Profiling Checks Used to Combat Working Holiday Visa Fraud

Officials are warning young people applying for a working holiday visa for Australia not to try to disguise their identities in an attempt to stay longer in the country.

The working holiday visa is one of the most popular for younger people for an extended stay in Australia as it allows them to work for part of their trip.

The visa is available to nationals from 19 countries and can be used to visit, study and work in Australia for up to a year. If a Working Holiday visa holder spends three months or more doing designated approved work in regional Australia during their visit, they may be eligible for a second Working Holiday visa for an additional year.

But the Department of Immigration is cracking down after uncovering a series of frauds where some visitors were making changes to their identity in an attempt to stay longer and secure more work.

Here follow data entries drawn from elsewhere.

Task: estimate the r²SCAN result for YAuSnS3 (space group Pnma).
Answer: Au–S nearest-neighbor distance 2.31 Å, Sn–S nearest-neighbor distance 2.67 Å and Y–S nearest-neighbor distance 2.70 Å

Q: What does r²SCAN give for Al2 Ba3 Sn3 (space group Cmcm)?
A: The Al–Sn nearest-neighbor distance is 2.81 Å, the Ba–Sn nearest-neighbor distance is 3.36 Å and the Ba–Al nearest-neighbor distance is 3.56 Å.

Q: What does r2SCAN+U give for Ca2 Hf1 O6 W1 (space group P2_1/c)?
A: The W–O nearest-neighbor distance is 2.02 Å, the Hf–O nearest-neighbor distance is 2.05 Å and the Ca–O nearest-neighbor distance is 2.34 Å.

Task: estimate the r²SCAN result for Am1 Li5 O5 (space group C2/m).
Answer: Li–O nearest-neighbor distance 1.93 Å and Am–O nearest-neighbor distance 2.07 Å

Task: estimate the r²SCAN result for Fe1 Pt3 Zn1 (space group C2/c).
Answer: Fe–Pt nearest-neighbor distance 2.59 Å and Pt–Zn nearest-neighbor distance 2.62 Å

Task: estimate the r²SCAN result for Rb3Sr2TaO6 (space group C2/m).
Answer: Ta–O nearest-neighbor distance 2.03 Å, Sr–O nearest-neighbor distance 2.52 Å and Rb–O nearest-neighbor distance 2.79 Å

Task: estimate the r²SCAN result for Al4 Co2 Hf1 Sc1 (space group Amm2).
Answer: Co–Al nearest-neighbor distance 2.41 Å, Hf–Co nearest-neighbor distance 2.58 Å and Sc–Co nearest-neighbor distance 2.58 Å

Task: estimate the r2SCAN+rVV10 result for Pa1 Se6 Tl2 Zr2 (space group C2/m).
Answer: Zr–Se nearest-neighbor distance 2.74 Å, Pa–Se nearest-neighbor distance 2.83 Å and Tl–Se nearest-neighbor distance 3.23 Å

Task: estimate the r²SCAN result for CrNi14Cu (space group P4/mmm).
Answer: distance between nearest nickel atoms 2.45 Å, Cr–Ni nearest-neighbor distance 2.47 Å and Ni–Cu nearest-neighbor distance 2.47 Å

Q: What does r2SCAN+rVV10 give for Cl1 H1 I2 Rb4 (space group P2/m)?
A: The Rb–H nearest-neighbor distance is 3.19 Å, the Rb–Cl nearest-neighbor distance is 3.28 Å and the Rb–I nearest-neighbor distance is 3.56 Å.

Q: What does r2SCAN+rVV10 give for Ba1 Br5 Hg1 Rb1 (space group C2/c)?
A: The Hg–Br nearest-neighbor distance is 2.63 Å, the Ba–Br nearest-neighbor distance is 3.07 Å and the Rb–Br nearest-neighbor distance is 3.30 Å.

Task: estimate the r²SCAN result for Ir1 Mg1 Sc2 (space group P4/mmm).
Answer: Sc–Ir nearest-neighbor distance 2.79 Å and Sc–Mg nearest-neighbor distance 3.16 Å

Q: What does r²SCAN give for In2 Ir1 Pt1 (space group P4/mmm)?
A: The Ir–In nearest-neighbor distance is 2.80 Å and the Pt–In nearest-neighbor distance is 2.88 Å.

Q: What does r²SCAN give for Ag1 Co1 S2 (space group R3m)?
A: The Co–S nearest-neighbor distance is 2.25 Å and the Ag–S nearest-neighbor distance is 2.42 Å.

Task: estimate the r²SCAN result for Mo2Co3Rh3 (space group Amm2).
Answer: Mo–Co nearest-neighbor distance 2.57 Å and Mo–Rh nearest-neighbor distance 2.58 Å

Q: What does r²SCAN give for As2 Ni1 Sc2 (space group P6_3mc)?
A: The Ni–As nearest-neighbor distance is 2.38 Å, the Sc–Ni nearest-neighbor distance is 2.63 Å and the Sc–As nearest-neighbor distance is 2.68 Å.

Q: What does r2SCAN+U give for KAgPuCl5 (space group C2/c)?
A: The Ag–Cl nearest-neighbor distance is 2.56 Å, the Pu–Cl nearest-neighbor distance is 2.71 Å and the K–Cl nearest-neighbor distance is 3.12 Å.

Q: What does r2SCAN+rVV10 give for C4H6N6O6 (space group P-1)?
A: The H–O nearest-neighbor distance is 0.97 Å, the H–N nearest-neighbor distance is 1.05 Å, the O–N nearest-neighbor distance is 1.22 Å and the C–N nearest-neighbor distance is 1.33 Å.

Q: What does r²SCAN give for Al4 Cr1 Ni15 (space group P4/mmm)?
A: The Cr–Ni nearest-neighbor distance is 2.48 Å, the Ni–Al nearest-neighbor distance is 2.48 Å and the distance between nearest nickel atoms is 2.48 Å.

Q: What does r²SCAN give for MgRh4Zn2Al (space group P4/mmm)?
A: The Rh–Al nearest-neighbor distance is 2.57 Å, the Rh–Zn nearest-neighbor distance is 2.57 Å and the Mg–Rh nearest-neighbor distance is 2.63 Å.

Q: What does r²SCAN give for F6 Pt1 Sc1 (space group P-1)?
A: The Sc–F nearest-neighbor distance is 1.96 Å and the Pt–F nearest-neighbor distance is 1.98 Å.

Q: What does r2SCAN+U give for F6 Hf1 Mn1 (space group Fm-3m)?
A: The Hf–F nearest-neighbor distance is 2.00 Å and the Mn–F nearest-neighbor distance is 2.11 Å.

Task: estimate the r²SCAN result for Y4CuSe2S (space group P2/m).
Answer: Y–Cu nearest-neighbor distance 2.77 Å, Y–S nearest-neighbor distance 2.79 Å and Y–Se nearest-neighbor distance 2.90 Å

Task: estimate the r²SCAN result for Al1 In1 La4 (space group C2/m).
Answer: distance between nearest lanthanum atoms 3.24 Å, La–Al nearest-neighbor distance 3.33 Å and La–In nearest-neighbor distance 3.42 Å

Q: What does r2SCAN+rVV10 give for C6H6LiNO4 (space group P21/c)?
A: The O–H nearest-neighbor distance is 0.98 Å, the C–H nearest-neighbor distance is 1.08 Å, the C–O nearest-neighbor distance is 1.25 Å, the O–N nearest-neighbor distance is 1.31 Å, the distance between nearest carbon atoms is 1.37 Å and the Li–O nearest-neighbor distance is 1.88 Å.

Q: What does r2SCAN+U give for Ba4 K1 O12 U3 (space group Im-3m)?
A: The U–O nearest-neighbor distance is 1.99 Å, the K–O nearest-neighbor distance is 2.46 Å and the Ba–O nearest-neighbor distance is 3.15 Å.

Q: What does r²SCAN give for Fe2 Pt3 Rh3 (space group Pmmm)?
A: The Fe–Rh nearest-neighbor distance is 2.68 Å, the Rh–Pt nearest-neighbor distance is 2.69 Å and the distance between nearest platinum atoms is 2.71 Å.

Task: estimate the r2SCAN+rVV10 result for Ag1 In3 Te4 (space group P-4m2).
Answer: Ag–Te nearest-neighbor distance 2.76 Å and In–Te nearest-neighbor distance 2.81 Å

Task: estimate the r2SCAN+rVV10 result for LiSr2InBr6 (space group R3).
Answer: Li–Br nearest-neighbor distance 2.75 Å, Sr–Br nearest-neighbor distance 3.01 Å and In–Br nearest-neighbor distance 3.11 Å

Task: estimate the r²SCAN result for Ag1 Ca4 In3 (space group P4/mmm).
Answer: Ca–Ag nearest-neighbor distance 3.23 Å and Ca–In nearest-neighbor distance 3.30 Å

Q: What does r²SCAN give for Ga2 Ni1 Ti6 (space group P-62m)?
A: The Ti–Ni nearest-neighbor distance is 2.43 Å and the Ti–Ga nearest-neighbor distance is 2.73 Å.

Task: estimate the r2SCAN+rVV10 result for C30H24N6 (space group P-1).
Answer: C–H nearest-neighbor distance 1.08 Å, C–N nearest-neighbor distance 1.16 Å and distance between nearest carbon atoms 1.21 Å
Computed values

- ordered TiSi$_{0.75}$Ge$_{0.25}$ [Fmmm, No. 69], neutral Si-site vacancy (VSi) (next to 2 Ge, 2 Si and 8 Ti), 32-atom cell: r2SCAN avg. 1NN radial relaxation around the defect (+ outward, − inward) -0.015 Å, maximum host-atom displacement 0.067 Å
- In$_{5}$GaP$_{6}$ [P31m, No. 157]: PBE computed band gap 0.59 eV
- Si$_{3}$Ge$_{2}$Sn [Imm2, No. 44], (100) facet, 8.1 Å film, hydrogen-capped: SCAN ionization potential 4.67 eV
- Ba$_{3}$HfTi$_{2}$O$_{9}$ [P$\bar{3}$m1, No. 164]: SevenNet-l3i5 (machine-learned potential) Hill shear modulus 96.04 GPa, Hill-averaged Young's modulus 239.8 GPa, c$_{11}$ 290.1 GPa, c$_{12}$ 96.17 GPa, c$_{13}$ 91.17 GPa, c$_{33}$ 292.5 GPa
- RuNiAl$_{4}$ [R$\bar{3}$m, No. 166], Pd substituting for Ru (PdRu), 1 in 4: PBE (remark: doubtful: it includes the strain energy of another functional's geometry) substitutional energy -0.93 eV
- matlockite-type BaFI [P4/nmm], (100) surface, 9.2 Å film: PBE+D3(BJ) computed band gap 3.71 eV
- CoAuAs$_{2}$S$_{2}$ [P2$_{1}$, No. 4], (100) facet, 11.8 Å film: PBEsol DOS within ~0.2 eV of E$_{F}$ 0.500 states/eV per atom
- NbSiC$_{2}$ [R3m, No. 160]: PBE lowest Γ-point phonon frequency excluding acoustic modes (imaginary reported as negative) 140.7 1/cm
- Sc3InGa2N6 [P2/m]: PBE (remark: doubtful: it includes the strain energy of another functional's geometry) heat of formation -0.83 eV per atom
- Pb$_{4}$CdTe$_{5}$ [I4/m, No. 87], (110) facet, 7.1 Å film: HSE06 computed lowest direct bandgap 1.563 eV
- ruthenium, (10$\bar{1}$0) surface slab, about 7 Å thick, with Pt for the outermost Ru: PBEsol (remark: doubtful) DOS within ~0.2 eV of E$_{F}$ 1.162 states/eV per atom
- AlGaMgO$_{4}$ [R3m, No. 160], (11$\bar{2}$0) facet, 7.9 Å film: PBEsol ionization potential 5.80 eV
- ordered PtCd$_{0.5}$Zn$_{0.5}$ [P4/mmm, No. 123], (110) facet, 4.1 Å film: LDA computed band gap 0.00 eV
- YScInN$_{3}$ [P3m1, No. 156], Ti substituting for Sc (TiSc), 1 in 4: vdW-DF (remark: doubtful: it includes the strain energy of another functional's geometry) substitutional energy 1.46 eV
- BiGeSbTe₄ [P2/m], 2D sheet, 1-layer-thick film: rev-vdW-DF2 CBM depth below vacuum 4.33 eV
- RbAgHfTe$_{3}$ [P2$_{1}$/m, No. 11], (010) facet, 4.2 Å film: PBEsol surface energy σ 0.27 J/m^2
- La$_{2}$PdCuSb$_{4}$ [P$\bar{4}$m2, No. 115], neutral Sb on the Cu site (SbCu), 32-atom cell: PBEsol DOS within ~0.4 eV of E$_{F}$ 0.408 states/eV per atom
- Pd2SiGe [P21]: PET-OMat-S (machine-learned potential) heat of formation -0.37 eV per atom
- ScInO$_{3}$ [R$\bar{3}$, No. 148], (0001) facet, 19.4 Å film: LDA ionization potential 6.53 eV
- pyrite-type platinum diarsenide, Ir substituting for Pt (IrPt), 1 in 8: LAK (remark: doubtful: it includes the strain energy of another functional's geometry) substitutional energy 0.25 eV
- CdZn4Se5 [Cm]: PBE0@PBE computed band gap 2.59 eV; vs measured: Cd0.2Zn0.8Se (alloy, zincblende, F-43m): band gap 2.37 eV (film, 300 K, spectroscopic ellipsometry)
- B1 strontium oxide, (110) facet, 3.6 Å film: SevenNet-0+D3(BJ) (machine-learned potential) surface energy σ 1.05 J/m^2
- Mg4SiGe [P4/mmm], (101) surface, 10.9 Å film: MACE-MPA-0+D3(BJ) (machine-learned potential) surface energy σ 0.92 J/m^2
- aluminum tantalate [C2/m, No. 12], (001) facet, 6.2 Å film: PBE0@PBE CBM depth below vacuum 1.54 eV
- ordered Si$_{0.5}$Sn$_{0.5}$ [Fm$\bar{3}$m, No. 225]: PBE B$_{0}$ 67 GPa
- cubic spinel cadmium indate, neutral H interstitial ($\mathrm{H_{i}}$), 28-atom cell: PBE computed largest energy gap near the Fermi level 0.723 eV, computed occupied-unoccupied gap 0.000 eV
- MgIn$_{5}$ [P$\bar{6}$2m, No. 189]: PBE DOS within ~0.2 eV of E$_{F}$ 0.503 states/eV per atom
- HfZrO4 [P21/m], (001) surface, 7.1 Å film: revPBE (remark: doubtful: it includes the strain energy of another functional's geometry) surface energy σ 1.07 J/m^2
- LiBaPdH3 [P63/mmc]: PBE m$_{h}$* (harmonic average over directions) 0.475 m₀, Hill shear modulus 16.63 GPa, Hill-averaged Young's modulus 43.66 GPa, c$_{11}$ 72.43 GPa, c$_{12}$ 36.23 GPa, c$_{13}$ 7.77 GPa
- ordered AlP$_{0.4}$As$_{0.6}$ [I$\bar{4}$m2, No. 119], (100) facet, 7.9 Å film: HSE06 computed lowest direct bandgap 2.346 eV
- indium monotelluride [R3m, No. 160], neutral In-site vacancy (VIn) (site 1 of 2), under +1.2% of biaxial strain in the (0001) plane, 28-atom cell, In-rich: LDA (remark: doubtful: it includes the strain energy of another functional's geometry) formation energy E$_{f}$ 1.78 eV
- rock salt tin selenide [Fm$\bar{3}$m, No. 225], (001) facet, 14.9 Å film: PBEsol ionization potential 4.06 eV; vs measured: SnSe (orthorhombic (GeS-type, Pnma)): ionisation energy 4.92 eV ((100) face, XPS secondary cut-off)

It is now using an innovative automated form of discreet profiling that checks every application for a Working Holiday visa after some were found making changes to their true identities in their home countries in an attempt to subvert Australian law and to travel a second time without having completed the regional work requirement. Some were even attempting to travel on a third Working Holiday visa under a new identity.

‘In one case, we discovered an applicant who had been able to acquire five Working Holiday visas illegally in this way until we detected the fraud, ‘ said the department’s director of analytics and risk tiering, Klaus Felsche.

Using new profiling techniques that do not require visa applicants to provide any additional information as part of the application process, the department has identified, cancelled or refused more than 130 visas by applicants engaged in identity fraud.

The department has been monitoring the fraud offline from visa processing systems to ensure a high level of accuracy and to ensure that the visa application experience of genuine travellers will not be adversely affected.

This offline process has now moved to an online fraud monitoring process, integrating the profiling with visa processing systems to enable the department to detect fraud in real time.

‘We hope our IT fraud tracking innovation will be able to expand into many other areas of visa application monitoring over the coming years,’ Klaus added.